Now Florida looks set to reduce the state tally by not just one, but given the state’s size and economic clout, by a big one.

“This bill steamrolled through. There was not one vote in opposition,” Sean Sidway, a leading member of the Ancient Order of Hibernians in Florida told the Irish Echo.

Hibernians in the state, alerted to the situation and aware that it is the eleventh hour, are now scrambling in an effort to persuade Governor Scott to stay his pen.

But time is not on their side.

Sidway, the chairman of the Florida AOH Freedom For All Ireland Committee, said the bill would completely undermine the 1988 legislation.

Sidway said that the AOH was attempting to identify the original sponsor of the bill and had reached out to some legislators.

A document seen by the Irish Echo indicates that the measure was preceded by a “Bill Analysis and Fiscal Impact Statement” drawn up for the Florida Senate Appropriations Subcommittee on General Government.

The bill, SB 7024, was then introduced in the Senate back in early March by the Government Oversight and Accountability Committee. The impact statement cover page also refers to the State Board of Administration.

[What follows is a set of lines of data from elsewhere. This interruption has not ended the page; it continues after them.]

[EAM (force field)] Co2Pd2Ni3 [Imm2, no. 44], (100) facet, t_film = 6.4 Å: surface energy σ = 1.94 J/m²
[r²SCAN+D3(BJ)] YCuBi2 [P4/nmm, no. 129], (100) facet, t_film = 9.0 Å: surface energy σ = 0.90 J/m²
[PBEsol] Ba3CuIn [C2/m, no. 12], (110) facet, t_film = 8.4 Å: surface energy σ = 0.38 J/m²
[SevenNet-0 (machine-learned potential)] ScRhAu2 [I4/mmm, no. 139], (100) facet, t_film = 3.9 Å: surface energy σ = 1.20 J/m²
[HSE06] Zr5NbC6 [C2/m], (010) surface, 14.7 Å film (remark: doubtful: it includes the strain energy of another functional's geometry): surface energy σ = 3.44 J/m²
[PET-OMAD-S (machine-learned potential)] HfAgCuIn [F-43m, no. 216], (110) facet, t_film = 9.2 Å: surface energy σ = 1.26 J/m²
[LDA] Ca2N2I [C2/c, no. 15], (010) facet, t_film = 6.1 Å (remark: doubtful: it includes the strain energy of another functional's geometry): surface energy σ = 0.72 J/m²
[LDA] RhCo4 [I4/mmm, no. 139], (101) facet, t_film = 10.1 Å (remark: doubtful: it includes the strain energy of another functional's geometry): surface energy σ = 3.25 J/m²
[HSE06] Ru4GeSi3 [P4/mmm], (110) surface, 4.1 Å film (remark: doubtful: it includes the strain energy of another functional's geometry): surface energy σ = 1.95 J/m²
[MACE-MPA-0 (machine-learned potential)] Sc5CN4 [I4/m, no. 87], (001) facet, t_film = 9.0 Å: surface energy σ = 1.27 J/m²
[HSE06] ZrNb3CN3 [P3m1, no. 156], (11-20) facet, t_film = 7.6 Å (remark: doubtful: it includes the strain energy of another functional's geometry): surface energy σ = 2.83 J/m²
[PBEsol] TaNbInC [P-6m2, no. 187], (11-20) facet, t_film = 6.3 Å: surface energy σ = 2.53 J/m²
[HSE12] Mn2CuAs2O8 [P-1, no. 2], (001) facet, t_film = 18.5 Å (remark: doubtful: it includes the strain energy of another functional's geometry): surface energy σ = 0.35 J/m²
[PBEsol] ScRhCuAl [F-43m, no. 216], (110) facet, t_film = 13.1 Å: surface energy σ = 1.54 J/m²
[PET-OMAD-S (machine-learned potential)] LaRhAgGa2 [P4/nmm, no. 129], (100) facet, t_film = 6.5 Å: surface energy σ = 1.07 J/m²
[HISS+SOC] PtAl4Ge [P4/mmm], (101) surface, 10.3 Å film (remark: doubtful: it includes the strain energy of another functional's geometry): surface energy σ = 1.00 J/m²
[r²SCAN+SOC] WIr8 [I4/mmm, no. 139], (001) facet, t_film = 3.8 Å (remark: doubtful: it includes the strain energy of another functional's geometry): surface energy σ = 3.21 J/m²
[PBEsol] Ni2CuAl [I4/mmm, no. 139], (100) facet, t_film = 3.7 Å: surface energy σ = 2.27 J/m²
[PBEsol] MgY2Se3 [I4/mmm], (001) surface, 8.6 Å film: surface energy σ = 0.87 J/m²
[PBEsol] BaPtGe [P213, no. 198], (001) facet, t_film = 13.5 Å: surface energy σ = 1.01 J/m²
[PBEsol] TiCoNiZn [I-4m2, no. 119], (100) facet, t_film = 5.8 Å: surface energy σ = 2.42 J/m²
[mBEEF] YCuOSe [P4/nmm, no. 129], (100) facet, t_film = 3.8 Å (remark: doubtful: it includes the strain energy of another functional's geometry): surface energy σ = 0.56 J/m²
[PBEsol] CaMg5As4 [P-3m1], (11-20) surface, 8.6 Å film: surface energy σ = 0.85 J/m²
[PBEsol] UGe3 [Pm-3m], (111) surface, 7.2 Å film: surface energy σ = 1.38 J/m²
[r2SCAN] Co3Cu [P4/mmm, no. 123], (110) facet, t_film = 3.5 Å (remark: doubtful: it includes the strain energy of another functional's geometry): surface energy σ = 2.24 J/m²
[HSE06] Y6CoBr10 [P-1, no. 2], (010) facet, t_film = 8.0 Å: surface energy σ = 0.07 J/m²
[PBEsol] CrRh2 [I41/amd, no. 141], (001) facet, t_film = 16.9 Å: surface energy σ = 2.96 J/m²
[r2SCAN] TaB2 [I41/amd, no. 141], (100) facet, t_film = 7.9 Å: surface energy σ = 2.51 J/m²
[PET-MAD-S 1.6 (machine-learned potential)] MgAgCu2 [I4/mmm, no. 139], (100) facet, t_film = 9.6 Å: surface energy σ = 1.23 J/m²
[vdW-DF-C09] SrAg2InGa [Imm2, no. 44], (010) facet, t_film = 6.7 Å (remark: doubtful: it includes the strain energy of another functional's geometry): surface energy σ = 1.06 J/m²
[vdW-DF3-opt1] Hf6CuTe2 [P-62m, no. 189], (10-10) facet, t_film = 6.5 Å (remark: doubtful: it includes the strain energy of another functional's geometry): surface energy σ = 1.46 J/m²
[HSE06] ScTeSe [Cmcm, no. 63], (010) facet, t_film = 14.5 Å (remark: doubtful: it includes the strain energy of another functional's geometry): surface energy σ = 0.64 J/m²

Calculated properties

[LAK on r²SCAN geometries] a-InGaZnO₄ at a low density of 4.75 g/cm³, Ga atom (bonded to 4 O; 3.63 Å from the defect) at an O vacancy holding one H (charge +1; as H on metal; the missing O was bonded to 1 In, 1 Ga and 2 Zn; nearest metals Zn at 1.7 Å, Zn at 1.9 Å, Ga at 2.2 Å, In at 2.5 Å and Zn at 3.1 Å) (remark: such values missed their lab check; a learned potential made the glass): ⁷¹Ga quadrupole coupling constant (C_Q) = 15.2 MHz
[r2SCAN] Al-doped Pbcn HfO₂ (6.25 cat.% Al) with compensating O vacancies on 1.56% of O sites, in-plane lattice fixed to the polar phase's (001) plane at -2% biaxial strain, most stable orientation of this phase, one Hf₃₀Al₂O₆₃ special quasirandom structure (remark: not checked against measurements): shortest axis of the pseudocubic unit cell = 4.910 angstrom, second-longest pseudocubic lattice parameter = 5.139 angstrom, longest edge of the pseudocubic cell = 5.697 angstrom
[optB88-vdW//rev-vdW-DF2] SiH₂F* on Rh(111) (remark: the same calculation in rev-vdW-DF2 missed its lab check; some starts fell apart, so it may be short-lived): formation energy referenced to gas-phase HF, SiH₄ and H₂ = -2.24 eV
[r²SCAN with half a core hole] amorphous 1:3:2 indium-gallium-zinc oxide, O atom (neighbours Ga at 1.84 Å (which has 4 O), Ga at 1.86 Å (5 O), Zn at 1.91 Å (5 O)), no defects, quench #3, broadening = 1 eV, energy calibrated to expt. ZnO peak (remark: not checked against measurements; a learned potential made the glass): O K-edge σ_abs at peak 1 of 3 = 1.04 Mb, σ_peak (O K-edge, 2nd of 3 peaks) = 0.89 Mb, O K-edge XANES peak cross-section (peak 3 of 3) = 0.51 Mb
[PBEsol (partly with r²SCAN force constants) + T-matrix and Boltzmann transport] rutile SnO₂ [P4₂/mnm], As at the Sn position, defects of charge +1 at 1 × 10²⁰ cm⁻³, no scattering by free electrons or holes (remark: the same calculation in r2SCAN missed its lab check on dopants that give free carriers; the defect's scattering is probably a little low): mean phonon-defect scattering rate at 1.5 THz (force-constant perturbation only) = 0.29 ns⁻¹, mean phonon-defect scattering rate at 2 THz (force-constant perturbation only) = 1.1 ns⁻¹, mean phonon-defect scattering rate at 3 THz (force-constant perturbation only) = 22 ns⁻¹, mean phonon-defect scattering rate at 4 THz (force-constant perturbation only) = 25 ns⁻¹, mean phonon-defect scattering rate at 6 THz (force-constant perturbation only) = 45 ns⁻¹, mean phonon-defect scattering rate at 8 THz (force-constant perturbation only) = 96 ns⁻¹
[HSE06-D3(BJ)//r²SCAN+rVV10] amorphous TiO₂ film surface with an areal OH density of 4.1/nm², reaction O-H* + Ru(EtCp)(dmpd) → O-Ru(dmpd)* + EtCpH (Ru(EtCp)(dmpd) = (2,4-dimethylpentadienyl)(ethylcyclopentadienyl)ruthenium), 1.46 nm² supercell (remark: r2SCAN+rVV10 missed its lab check on barriers; one patch of a glass that a learned potential made): activation barrier from the adsorbed state = 1.85 eV, saddle-point energy relative to the isolated reactants = 0.15 eV
[transition-state theory on ωB97M-V//r²SCAN+rVV10] SiOCH, modeled as methylated amorphous SiO₂ with 2.8 Si-CH₃ and 1.4 OH per nm², reaction [C8H18O3P]* + Ru(tmm)(CO)3 → [C8H18O3P]Ru(tmm)(CO)2* + CO (Ru(tmm)(CO)3 = tricarbonyl(trimethylenemethane)ruthenium) at a full inhibitor layer of octylphosphonic acid (bound by OctPO3H2 + OH* → PC8H18O3* + H2O; 0.7 per nm²), 1.45 nm² surface unit cell, gas-phase pressure of 10 Pa (remark: not checked against measurements; one patch of a glass that a learned potential made; the separated products may be too high; the slab may have a lower form; with estimated vibrations): activation energy from the local Arrhenius slope for gaseous product desorption at 250 °C = 0.20 eV, log10 of the desorption rate constant of the gaseous product in s⁻¹ at 250 °C = 12.1
[LC-ωPBE-D3(BJ)/SMD//B3LYP-D4] solution-phase reaction H₂O₂ + Ga(OH)₂(SbH₂)(H₂O) → H₂O + Ga(OH)₂(OSbH₂)(H₂O) (solvent: water), 1 molar in pure water, molecules treated as undissociated, explicit solvent omitted (remark: checked against only a few measurements): reaction free energy at 25 °C = -346.4 kJ/mol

Calculated properties

- Co5Ge2Si3 (P4/mmm), +1% biaxial strain in the (001) plane, other dimensions held: PBE density of states within about 0.2 eV of the Fermi level 0.599 states/eV per atom, spin polarisation near the Fermi level -30.03 %, largest spin moment on one atom 0.689 μB, energy relative to the unstrained cell 2.646 meV/atom, mean in-plane stress, positive in tension 3.651 GPa
- TaNb2N3 (P-3m1): AM05 density of states within about 0.2 eV of the Fermi level 0.451 states/eV per atom
- Cu3Se2 (Cmm2, No. 35), -3.6% biaxial strain in the (001) plane, other dimensions held: SCAN density of states within about 0.2 eV of the Fermi level 0.769 states/eV per atom
- platinum monogermanide (P6_3/mmc, No. 194): LDA density of states within about 0.2 eV of the Fermi level 0.456 states/eV per atom, mean Fermi velocity 7.436 10⁵ m/s
- lithium monoboride (P6_3/mmc, No. 194): RPBE density of states within about 0.2 eV of the Fermi level 0.149 states/eV per atom
- HfSiV2 (Fm-3m, No. 225): LDA (VWN) (remark: doubtful) density of states within about 0.2 eV of the Fermi level 0.967 states/eV per atom, mean Fermi velocity 1.888 10⁵ m/s
- B2 CoFe: WC density of states within about 0.2 eV of the Fermi level 0.821 states/eV per atom, mean Fermi velocity 3.666 10⁵ m/s, spin polarisation near the Fermi level -61.71 %, largest spin moment on one atom 2.724 μB; vs experimental value: ordered moment = 2.8 μB (for Fe, ordered alloy, approximate, neutron diffraction and magnetization)
- Pt3Rh (Cmmm, No. 65): revPBE density of states within about 0.2 eV of the Fermi level 1.820 states/eV per atom
- HfN5Ti4 (I4/m, No. 87), -0.8% uniaxial strain along [100]: PBEsol density of states within about 0.2 eV of the Fermi level 0.415 states/eV per atom
- Cs (Im-3m): PBE density of states within about 0.2 eV of the Fermi level 1.280 states/eV per atom, mean Fermi velocity 5.454 10⁵ m/s, shear modulus (Hill average) 0.62 GPa, Young's modulus (Hill average) 1.68 GPa, elastic constant C11 2.19 GPa, elastic constant C12 1.85 GPa; vs experimental value: shear modulus = 0.647 GPa (A2 (bcc)), Young's modulus = 1.7 GPa, C11 = 2.47 GPa (bcc), C12 = 2.06 GPa (cubic, single crystal, 78 K)
- Cu3MnSb2 (P4mm, No. 99): PBE density of states within about 0.2 eV of the Fermi level 0.403 states/eV per atom, spin polarisation near the Fermi level -16.91 %, largest spin moment on one atom 3.631 μB
- titanium nitride: PBE density of states within about 0.2 eV of the Fermi level 0.426 states/eV per atom, mean Fermi velocity 6.998 10⁵ m/s, Drude plasma energy (mean over directions) 7.654 eV, resistivity times mean free path, ρλ (mean over directions) 6.059 10⁻¹⁶ Ω m²; vs experimental value: plasma energy = 7 eV
- tantalum nitride (Fm-3m, No. 225), on the lattice of ZrN: PBEsol density of states within about 0.2 eV of the Fermi level 0.459 states/eV per atom, mean Fermi velocity 8.787 10⁵ m/s
- CoNiSi4 (R-3m, No. 166), -0.5% biaxial strain in the (10-10) plane: PBEsol density of states within about 0.2 eV of the Fermi level 0.176 states/eV per atom, energy relative to the unstrained cell 0.639 meV/atom, mean in-plane stress, positive in tension -1.625 GPa
- BaTe3Zr (P6_3/mmc, No. 194): PBEsol density of states within about 0.2 eV of the Fermi level 0.396 states/eV per atom
- CNNb2 (R-3m, No. 166): PBEsol density of states within about 0.2 eV of the Fermi level 0.315 states/eV per atom, mean Fermi velocity 7.257 10⁵ m/s
- C2HfTi (R-3m, No. 166), -0.75% biaxial strain in the (0001) plane: LAK density of states within about 0.2 eV of the Fermi level 0.115 states/eV per atom
- Hg2Pb3Te5 (C2/m, No. 12): WC (remark: doubtful) density of states within about 0.2 eV of the Fermi level 0.276 states/eV per atom
- osmium (P6_3/mmc, No. 194), at 2 GPa: PBE density of states within about 0.2 eV of the Fermi level 0.597 states/eV per atom, mean Fermi velocity 7.726 10⁵ m/s, Drude plasma energy (mean over directions) 8.393 eV, Drude plasma energy (in the basal plane) 7.912 eV, Drude plasma energy (along c) 9.282 eV, resistivity times mean free path, ρλ (mean over directions) 5.573 10⁻¹⁶ Ω m²
- CuO (P42/mmc): PBEsol density of states within about 0.2 eV of the Fermi level 0.552 states/eV per atom, mean Fermi velocity 3.010 10⁵ m/s
- C2Hf3N2Zr3 (Pm, No. 6), +1.6% biaxial strain in the (010) plane: PBE density of states within about 0.2 eV of the Fermi level 0.588 states/eV per atom
- Ni2AsSb (P-6m2), +3% uniaxial strain along [11-20], other dimensions held: PBEsol density of states within about 0.2 eV of the Fermi level 0.585 states/eV per atom, mean Fermi velocity 5.489 10⁵ m/s, energy relative to the unstrained cell 8.591 meV/atom, uniaxial stress, positive in tension 5.633 GPa
- ZrTiGe2 (P4/mmm): vdW-DF-cx density of states within about 0.2 eV of the Fermi level 0.285 states/eV per atom, shear modulus (Hill average) 39.42 GPa, Young's modulus (Hill average) 106.1 GPa, energy relative to the P-6m2 structure 23.77 meV/atom
- AlB2-type lutetium diboride, -1.5% biaxial strain in the (0001) plane: rSCAN density of states within about 0.2 eV of the Fermi level 0.270 states/eV per atom, mean Fermi velocity 7.257 10⁵ m/s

First-principles data

We ran HSE06@PBE on Sr2GaTaO6 (space group I4/m) (+1% biaxial strain in the (001) plane, other dimensions held) and found that its calculated minimum direct energy gap is 5.865 eV. When HfZr2TiSi4 (space group Pm) (ε_biax = -2% in the (001) plane) is calculated with DFT (r2SCAN), the lattice parameter a is 6.724 Å, the lattice parameter b is 3.672 Å, the c lattice constant is 10.55 Å, the density is 6.644 g cm⁻³, the average nearest-neighbour interatomic distance is 2.527 Å and the shortest Zr–neighbor distance in the first coordination shell is 2.648 Å. We ran MACE-MPA-0 (machine-learned potential) on CdZn3S4 (space group P3m1) (remark: without LO-TO splitting) and found that its highest optical phonon frequency at Γ is 318 cm-1. We ran GFN1-xTB (tight binding) on SnGe7 (space group R3) and found that its DOS within ~0.2 eV of EF is 0.348 states/eV per atom. We ran DFT (r2SCAN) on Na2TaNbO6 (space group P4mm) and found that its formation energy is -2.84 eV per atom. When Cd4Mg2S5Te (space group P3m1) is calculated with DFT (r2SCAN) (remark: doubtful: it includes the strain energy of another functional's geometry), the formation energy is -0.97 eV per atom. When InAlPSb (space group Pmm2) is calculated with DFT-PBE, the lattice parameter a is 4.245 Å, the lattice parameter b is 4.315 Å, the c lattice constant is 6.073 Å, the density is 4.397 g cm⁻³, the average nearest-neighbour interatomic distance is 2.547 Å and the shortest Sb–neighbor distance in the first coordination shell is 2.655 Å. When a two-dimensional structure of MoReS4 (under an in-plane biaxial strain of -1.5%) is calculated with DFT (LDA), the DOS within ~0.2 eV of EF is 0.450 states/eV per atom, the strain energy is 5.123 meV per atom and the average in-plane stress (tensile positive) is -2.107 N/m. We ran DFT-PBE on Ti2Co3Al3 (space group P-4m2) (ε_biax = -0.75% in the (001) plane) and found that its volume per atom is 13.2 Å3/atom. When Na3TaNb2O9 (space group P-3m1) (ε_biax = +2% in the (0001) plane) is calculated with DFT-PBE, the volume per atom is 12.8 Å3/atom. We ran DFT-PBEsol on K4HI3 (space group P4/mmm) and found that its single-crystal elastic constant C13 is 3.59 GPa, its single-crystal elastic constant C33 is 29.67 GPa and its single-crystal elastic constant C44 is 3.84 GPa. We ran MACE-MPA-0 (machine-learned potential) on CoAgSn2 (space group Pmn21) and found that its G_VRH is 18.94 GPa and its VRH-averaged elastic modulus E is 51.84 GPa. When HfVN2 (space group P-3m1) is calculated with PET-OMat-S (machine-learned potential), the volume per atom is 10.7 Å3/atom. When K3TaO8 (space group I-42m) is calculated with DFT (LDA), the volume per atom is 13.7 Å3/atom. In the lab, LaCrGe3 (P63/mmc) shows a saturation moment per atom of 0.24 μB (hexagonal, magnetization). When LaCrGe3 (space group P63/mmc) is calculated with DFT-PBEsol, the net magnetic moment μ is 0.26 μB/atom. We ran DFT (r2SCAN) on aluminium diboride (AlB2) (space group P6/mmm) (ε_biax = -1.5% in the (0001) plane) and found that its DOS within ~0.2 eV of EF is 0.116 states/eV per atom, its strain energy is 8.749 meV per atom and its mean in-plane normal stress in the tension-positive convention is -10.64 GPa. When a sheet of WSSe is calculated with AM05 (remark: without LO-TO splitting), the highest optical phonon frequency at Γ is 417 cm-1. When Cd7ZnS8 (space group P3m1) is calculated with DFT-PBEsol, the formation energy is -0.63 eV per atom. When BaAl4 (space group I4/mmm) ((001) plane strained biaxially by +4.5%, remaining dimensions unchanged) is calculated with DFT-PBE, the DOS within ~0.2 eV of EF is 0.321 states/eV per atom. We ran PET-MAD-S 1.6 (machine-learned potential) on ZnCdSeTe (space group P3m1) and found that its single-crystal elastic constant C44 is 13.31 GPa, its VRH Poisson's ratio is 0.328, its polycrystalline P-wave velocity is 3.574 km/s, its transverse sound velocity vt of the polycrystalline aggregate is 1.807 km/s and its θD^el is 197.1 K. When In3GaSb4 (space group Cm) (ε_biax = -0.5% in the (001) plane) is calculated with DFT-PBE, the volume per atom is 34.7 Å3/atom. We ran DFT-PBEsol on TiVSi4 (space group F222) (P = 6 GPa) and found that its calculated bandgap is 0.00 eV. We ran MACE-MPA-0 (machine-learned potential) on Eu2MgO3 (space group Immm) (-2.4% biaxial strain in the (010) plane, other dimensions held) and found that its strain energy is 14.77 meV per atom and its mean in-plane normal stress in the tension-positive convention is -7.541 GPa. We ran DFT-PBEsol on MgHfSi (space group P63/mmc) and found that its single-crystal elastic constant C33 is 192.3 GPa, its single-crystal elastic constant C44 is 75.78 GPa, its VRH Poisson's ratio is 0.278, its polycrystalline P-wave velocity is 4.984 km/s, its transverse sound velocity vt of the polycrystalline aggregate is 2.763 km/s and its θD^el is 354.1 K.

Calculated properties

## cubic Mg₂C in Fm-3m, cubic
the study of doping limits (r²SCAN, against HSE06's band edges) results
n-type Fermi-level pinning position below the conduction band edge: -0.053 eV
p-type doping limit above the VBM: 0.19 eV

## Hf2TiO6 in P42/mnm
the study of doping limits (r²SCAN, against HSE06's band edges) results
n-type Fermi-level pinning position below the conduction band edge: 0.09 eV
p-type doping limit above the VBM: 1.26 eV

## monoclinic BaSb₂Se₄ in P2₁/c, monoclinic
the study of doping limits (r²SCAN+rVV10, against HSE06's band edges) results
n-type Fermi-level pinning position below the conduction band edge: 0.47 eV
p-type doping limit above the VBM: -0.06 eV
lower of the n-type and p-type doping limits: -0.06 eV

## Cu3NbSe2S2 in Cmm2
the study of doping limits (r²SCAN, against HSE06's band edges) results
n-type Fermi-level pinning position below the conduction band edge: 0.50 eV
p-type doping limit above the VBM: -0.30 eV
max(n-type doping limit below CBM, p-type doping limit above VBM): 0.50 eV

## orthorhombic CaHfO₃
the study of doping limits (r²SCAN, against HSE06's band edges) results
n-type Fermi-level pinning position below the conduction band edge: 0.51 eV
p-type doping limit above the VBM: 1.47 eV
lower of the n-type and p-type doping limits: 0.51 eV

## alpha-Zn2V2O7 in C2/c
the study of doping limits (r²SCAN, against HSE06's band edges) results
n-type Fermi-level pinning position below the conduction band edge: -0.03 eV
p-type doping limit above the VBM: 1.47 eV

## rhombohedral Ba₂SrTeO₆ in R-3, rhombohedral
the study of doping limits (r²SCAN, against HSE06's band edges) results
n-type Fermi-level pinning position below the conduction band edge: 1.51 eV
p-type doping limit above the VBM: 1.04 eV

## tetragonal SrAl₂Te₄ in P4/nbm, tetragonal
the study of doping limits (r²SCAN, against HSE06's band edges) results
n-type Fermi-level pinning position below the conduction band edge: 0.08 eV
p-type doping limit above the VBM: 0.21 eV
lower of the n-type and p-type doping limits: 0.08 eV

## monoclinic CsSbS₂ in P2₁/c, monoclinic
the study of doping limits (r²SCAN+rVV10, against HSE06's band edges) results
n-type Fermi-level pinning position below the conduction band edge: 0.66 eV

## orthorhombic Tm₂TiO₅ in Cmcm, orthorhombic
the study of doping limits (r²SCAN, against HSE06's band edges) results
n-type Fermi-level pinning position below the conduction band edge: 0.65 eV
p-type doping limit above the VBM: 1.80 eV

## orthorhombic Sm₃GaS₆ in Cmc2₁, orthorhombic
the study of doping limits (r²SCAN, against HSE06's band edges) results
n-type Fermi-level pinning position below the conduction band edge: 0.142 eV
p-type doping limit above the VBM: 0.34 eV

## monoclinic Al₄(P₂S₆)₃ in C2, monoclinic
the study of doping limits (r²SCAN+rVV10, against HSE06's band edges) results
n-type Fermi-level pinning position below the conduction band edge: 1.09 eV
p-type doping limit above the VBM: 0.48 eV
lower of the n-type and p-type doping limits: 0.48 eV

## Cu2HgSnS4 in I-42m
the study of doping limits (r²SCAN, against HSE06's band edges) results
n-type Fermi-level pinning position below the conduction band edge: 0.033 eV
p-type doping limit above the VBM: 0.21 eV

## orthorhombic Lu₂MgSe₄ in Pnma, orthorhombic
the study of doping limits (r²SCAN, against HSE06's band edges) results
n-type Fermi-level pinning position below the conduction band edge: -0.03 eV

## monoclinic CuMgInTe₃ in Cm, monoclinic
the study of doping limits (r²SCAN+rVV10, against HSE06's band edges) results
n-type Fermi-level pinning position below the conduction band edge: 0.51 eV
p-type doping limit above the VBM: 0.24 eV

## scheelite-type SrCrO₄
the study of doping limits (r²SCAN, against HSE06's band edges) results
n-type Fermi-level pinning position below the conduction band edge: -0.64 eV
p-type doping limit above the VBM: 1.74 eV
lower of the n-type and p-type doping limits: -0.64 eV

## orthorhombic CaMgO₂ in Pnma, orthorhombic
the study of doping limits (r²SCAN, against HSE06's band edges) results
n-type Fermi-level pinning position below the conduction band edge: -0.01 eV
p-type doping limit above the VBM: 0.29 eV

## monoclinic LaCuSe₂ in P2₁/c, monoclinic
the study of doping limits (r²SCAN+rVV10, against HSE06's band edges) results
n-type Fermi-level pinning position below the conduction band edge: 0.91 eV
p-type doping limit above the VBM: -0.02 eV
lower of the n-type and p-type doping limits: -0.02 eV

## tetragonal CdBe₄Te₅ in I-4m2, tetragonal
the study of doping limits (r²SCAN, against HSE06's band edges) results
n-type Fermi-level pinning position below the conduction band edge: 1.03 eV

## hexagonal RbSrBO₃ in P6₃/mmc, hexagonal
the study of doping limits (r²SCAN, against HSE06's band edges) results
n-type Fermi-level pinning position below the conduction band edge: 1.75 eV
p-type doping limit above the VBM: 0.73 eV

## rhombohedral GeSb₂Te₄ in R-3m, rhombohedral
the study of doping limits (r²SCAN+rVV10, against HSE06's band edges) results
n-type Fermi-level pinning position below the conduction band edge: 0.49 eV
p-type doping limit above the VBM: -0.03 eV

## tetragonal PbSn₄Te₅ in I4/mmm, tetragonal
the study of doping limits (r²SCAN+rVV10, against HSE06's band edges) results
n-type Fermi-level pinning position below the conduction band edge: 0.333 eV
p-type doping limit above the VBM: -0.85 eV

## monoclinic BiS₂ in C2/m, monoclinic
the study of doping limits (r²SCAN+rVV10, against HSE06's band edges) results
n-type Fermi-level pinning position below the conduction band edge: 0.52 eV

## Sb2Te3 in R-3m
the study of doping limits (r²SCAN+rVV10, against HSE06's band edges) results
n-type Fermi-level pinning position below the conduction band edge: 0.21 eV
p-type doping limit above the VBM: -0.54 eV

## trigonal PrAgZnAs₂ in P3m1, trigonal
the study of doping limits (r²SCAN, against HSE06's band edges) results
n-type Fermi-level pinning position below the conduction band edge: 0.606 eV
p-type doping limit above the VBM: 0.25 eV

## KNH2 in P21/m
the study of doping limits (r²SCAN+rVV10, against HSE06's band edges) results
n-type Fermi-level pinning position below the conduction band edge: -0.01 eV
p-type doping limit above the VBM: 1.67 eV

## monoclinic CuAuGa₂Te₂Se₂ in C2, monoclinic
the study of doping limits (r²SCAN+rVV10, against HSE06's band edges) results
n-type Fermi-level pinning position below the conduction band edge: 0.74 eV
p-type doping limit above the VBM: 0.00 eV

## Ag2Zn(CO3)2 in R-3
the study of doping limits (r²SCAN, against HSE06's band edges) results
n-type Fermi-level pinning position below the conduction band edge: 1.18 eV
p-type doping limit above the VBM: 0.49 eV
lower of the n-type and p-type doping limits: 0.49 eV

## Cu2CdGeTeS3 in Cm
the study of doping limits (r²SCAN, against HSE06's band edges) results
n-type Fermi-level pinning position below the conduction band edge: 0.45 eV
p-type doping limit above the VBM: 0.14 eV
max(n-type doping limit below CBM, p-type doping limit above VBM): 0.45 eV

## Ca6PbO8 in Fm-3m
the study of doping limits (r²SCAN, against HSE06's band edges) results
n-type Fermi-level pinning position below the conduction band edge: 0.38 eV
p-type doping limit above the VBM: 1.94 eV

## cubic Y₂Si₂O₇ in Fd-3m, cubic
the study of doping limits (r²SCAN, against HSE06's band edges) results
n-type Fermi-level pinning position below the conduction band edge: 2.051 eV
p-type doping limit above the VBM: 1.50 eV

## orthorhombic Mg₂SnGeN₄ in Pmn2₁, orthorhombic
the study of doping limits (r²SCAN, against HSE06's band edges) results
n-type Fermi-level pinning position below the conduction band edge: -0.08 eV
p-type doping limit above the VBM: 1.14 eV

Initial responses from some of the legislators contacted about the bill, according to Sean Sidway, had shown that legislators were either uninterested or “totally uniformed” about the bill, its subject matter, and it likely effects.

“It seems that they (legislators) have been taken in by the optics and are unaware that things are not all fine in Northern Ireland. This bill seems to have been inspired more by a profit motive rather than a moral imperative,” Sidway said.

“That moral imperative is getting lost in the shuffle,” he said.

“It’s really alarming. They (legislators) don’t have a grasp of the situation. You don’t give back what you have fought to achieve,” Sidway said of the late hour AOH bid to stop, or delay, the bill signing.

The MacBride Principles are a set of guidelines aimed at promoting non-discriminatory hiring in Northern Ireland.

They came into being in the early 1980s when Catholics in Northern Ireland were two-and-half times more likely to be unemployed than Protestants.

However, the intent of the principles was to bring about fair employment opportunities for all, regardless of religious or political affiliation.

Signatory states and municipalities require that their pension funds invest only in companies in the North that comply with the principles.

Many U.S. companies operating in Northern Ireland have embraced the principles, named after the late Irish Nobel laureate, Sean MacBride.

The MacBride campaign is seen as having prompted successive British governments to enact their own fair employment legislation in the North.